Ask and ye shall receive.consiglieri wrote: ↑Mon Aug 10, 2020 7:09 pmI am also just now receiving information that the idea Egyptians practiced human sacrifice, though erroneous by contemporary standards, was also mentioned in Adam clarke's Bible commentary.
Let's take a peek and see what we find, the third sampling is of particular interest:
Adam Clarke Commentary Gen 47:23 wrote:I have bought you this day and your land for Pharaoh -
Diodorus Siculus, lib. i., gives the same account of the ancient constitution of Egypt. "The land," says he, "was divided into three parts:
One belonged to the Priests, with which they provided all sacrifices, and maintained all the ministers of religion.
Adam Clarke Commentary Ex 7:22 wrote:As it is well known that the Nile was a chief object of Egyptian idolatry, (See Clarke's note on Exodus 7:15;), and that annually they sacrificed a girl, or as others say, both a boy and a girl, to this river, in gratitude for the benefits received from it, (Universal Hist., vol. i., p. 178, fol. edit).

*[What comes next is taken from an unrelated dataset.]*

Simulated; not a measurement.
{"material": "amorphous B₅₆Ca₃₈Al₆ oxide", "nominal_atomic_percent": {"Al": 2.6, "B": 24.24, "Ca": 16.45, "O": 56.71}, "how_its_cells_were_made": "The learned potential PET-MAD-S 1.6 cooled 6 melts of about 98 atoms (starting temperature 2600 to 3300 K) at 71 to 90 K/ps, with its pressure corrected to DFT's, to 45% of their starting temperature, and then to 300 K in a few ps. VASP, in r²SCAN+rVV10 without spin, then relaxed each glass's atoms and volume at 0 K. Springs kept the hot anions from pairing. So fast a quench leaves more disorder than a real glass has, and the composition may really crystallise or unmix.", "cells": 6, "density": {"method": "The volume that VASP's r²SCAN+rVV10 gave after the learned potential's quench.", "known_error": "It was 4% from the measured density (root mean square) in 45 oxide glasses and dense films.", "g_per_cm3": 2.72}, "thermal_conductivity": {"method": "Calculated by the harmonic theory of Allen and Feldman, in r²SCAN+rVV10 without spin, by our plane-wave PAW DFT code. That relaxed each cell's atoms again at its volume, to 0.003 eV/Å, and found its force constants by perturbation theory, at 500 eV and Γ. They were interpolated to 4×4×4 wavevectors, with the long-ranged forces of the Born charges. A mode's diffusivity sums its couplings to the others by the heat flux, and we gave that sum's delta function a Gaussian's standard deviation of 1.3 to 1.5 meV, which is four spacings of the lower half of the modes. The modes have Bose–Einstein statistics, and the structure is frozen at every temperature. Anharmonicity, the long free paths of sound waves, any electrons' heat and a film's interfaces are left out.", "known_error": "It usually reads low, and it failed its check on films. For about 55 bulk oxide glasses at room temperature, it gave a median 0.8 of the measured value, and 0.65 to 1.1 for eight in ten. About a quarter of those were measured as diffusivities, which we multiplied by our own heat capacities. For 19 oxide and nitride films the median was 0.8 too, but that range was 0.5 to 1.6, and it predicted the changes between one laboratory's films no better than assuming none. In–Zn and In–Ga–Zn oxides read 0.45 to 0.75, and no oxide of Hf or Zr could be checked. Other temperatures are nearly unchecked, and the cold values can be much lower still, as Si₃N₄'s was at 100 K.", "numerical_tests": "In tests on three to fourteen oxide cells each, other k-points, a higher cutoff or HSE06 moved the value at 300 K by under 2%. Twice the atoms moved Al₂O₃'s by 2%, and SiO₂'s by −1 ± 8%. VASP's force constants, with our own sum, agreed within 3% in two cells.", "at_300_k_w_per_m_k": 0.751, "its_standard_error_over_the_cells": 0.01, "by_cell_at_300_k_w_per_m_k": {"1": 0.762, "2": 0.732, "3": 0.721, "4": 0.741, "5": 0.751, "6": 0.796}, "thermal_diffusivity_at_300_k_mm2_per_s": 0.344, "by_temperature_w_per_m_k": {"100 K": 0.441, "150 K": 0.579, "200 K": 0.66, "250 K": 0.713, "300 K": 0.751, "400 K": 0.802, "500 K": 0.837, "600 K": 0.86}}, "minimum_thermal_conductivity": {"method": "Cahill and Pohl's formula, for comparison, with the speeds of sound from Voigt's averages of VASP's r²SCAN+rVV10 elastic constants. For those a learned potential proposed how the ions follow a strain.", "known_error": "For about 75 oxides and nitrides, the value at 300 K was a median 1.0 times the measured one, and 0.7 to 1.6 for eight in ten. Such cells' Young's moduli average about a fifth under the measured ones, so the speeds are probably a tenth low.", "longitudinal_and_transverse_speeds_km_per_s": [6.06, 3.12], "at_300_k_w_per_m_k": 1.1, "at_high_temperature_w_per_m_k": 1.3}, "thermodynamics": {"method": "Our harmonic sums over the same r²SCAN+rVV10 modes of our DFT code, at constant volume.", "known_error": "They weren't checked against measurements. They leave out anharmonicity, expansion, the glass transition and the configurational entropy.", "heat_capacity_j_per_g_k": {"100 K": 0.319, "150 K": 0.482, "200 K": 0.61, "250 K": 0.715, "300 K": 0.803, "400 K": 0.936, "500 K": 1.03, "600 K": 1.09}, "vibrational_entropy_at_300_k_j_per_k_and_mole_of_atoms": 15.3, "zero_point_energy_mev_per_atom": 103.0}, "vibrations": {"method": "Our sums over the same harmonic r²SCAN+rVV10 modes and Allen–Feldman diffusivities of our DFT code, with the cells pooled. A participation ratio is 1 where all atoms share a mode's energy equally.", "known_error": "They weren't checked against measurements. In four cells of various glasses, VASP's wavenumbers agreed within about 5 cm⁻¹ (root mean square). So small a cell describes the lowest band poorly, and overstates a localised mode's participation ratio.", "columns": ["per cent of the modes", "their mean diffusivity in mm²/s", "per cent of the conductivity at 300 K", "their mean participation ratio at Γ", "per cent of the infrared intensity at Γ, by the Born charges of every cell"], "by_wavenumber_per_cm": {"0 to 100": [5.7, 0.787, 21.0, 0.34, 0.7], "100 to 200": [15.6, 0.507, 36.1, 0.36, 2.8], "200 to 300": [15.4, 0.368, 23.9, 0.35, 6.7], "300 to 400": [11.0, 0.26, 10.9, 0.32, 6.5], "400 to 500": [6.5, 0.124, 2.7, 0.23, 2.9], "500 to 600": [6.4, 0.087, 1.6, 0.21, 2.7], "600 to 700": [7.6, 0.081, 1.4, 0.23, 4.1], "700 to 800": [7.7, 0.073, 1.0, 0.15, 5.4], "800 to 900": [3.5, 0.07, 0.4, 0.14, 4.2], "900 to 1000": [3.6, 0.044, 0.2, 0.1, 5.0], "1000 to 1100": [3.1, 0.08, 0.2, 0.11, 8.3], "1100 to 1200": [2.9, 0.146, 0.2, 0.09, 11.6], "1200 to 1300": [3.5, 0.141, 0.2, 0.09, 11.8], "1300 to 1400": [3.4, 0.155, 0.2, 0.08, 14.5], "1400 to 1500": [3.3, 0.222, 0.2, 0.09, 10.7], "1500 to 1600": [0.8, 0.121, 0.0, 0.05, 2.2]}}, "dielectric_response": {"method": "Perturbation theory in r²SCAN+rVV10 by our DFT code, on a shifted 2×2×2 mesh, with the ions' part from the harmonic modes at Γ. One soft mode can dominate that part in a cell, so these are medians over every cell.", "known_error": "These weren't themselves checked against measurements. In 356 oxide cells both constants were a median 2% above those of a method in VASP, whose static constant erred by about 25% against measured oxides. That one was 1.6 to 1.8 times too high for five of nine films with much La or Zr, and only 0.4 to 0.6 of the four highest measured constants, those of Nb₂O₅, SrTa₂O₆, LaLuO₃ and a bismuth borate.", "electronic_dielectric_constant": 2.7, "static_dielectric_constant": 8.79, "mean_born_charges_e": {"Al": 2.78, "B": 2.13, "Ca": 2.38, "O": -1.73}}, "run_times": ["r²SCAN+rVV10 relaxation, perturbation theory with a field and Allen–Feldman sums in our DFT code, 6 runs (97 to 104 atoms): 336 to 473 s each on 16 vCPUs (AMD EPYC)."]}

Adam Clarke Commentary Ex 12:51 wrote:Plutarch assures us, De Iside et Osiride, that in several cities of Egypt they were accustomed to sacrifice human beings to Typhon, which they burned alive upon a high altar; and at the close of the sacrifice the priests gathered the ashes of these victims, and scattered them in the air:
I tend to think that Joseph Smith assumed that the Egyptians practiced human sacrifice along with their idolatry. He also made the assumption that a black person is a slave just because they're black. He made Anubis in Facsimile No. 3 into a slave by chopping off his powerful snout and assuming the appearance of an African man figure would turn him into a slave when he knew damn well he was more than that. Smith really pulled a fast one in doing that. But, I busted him on that and more shall be revealed in time.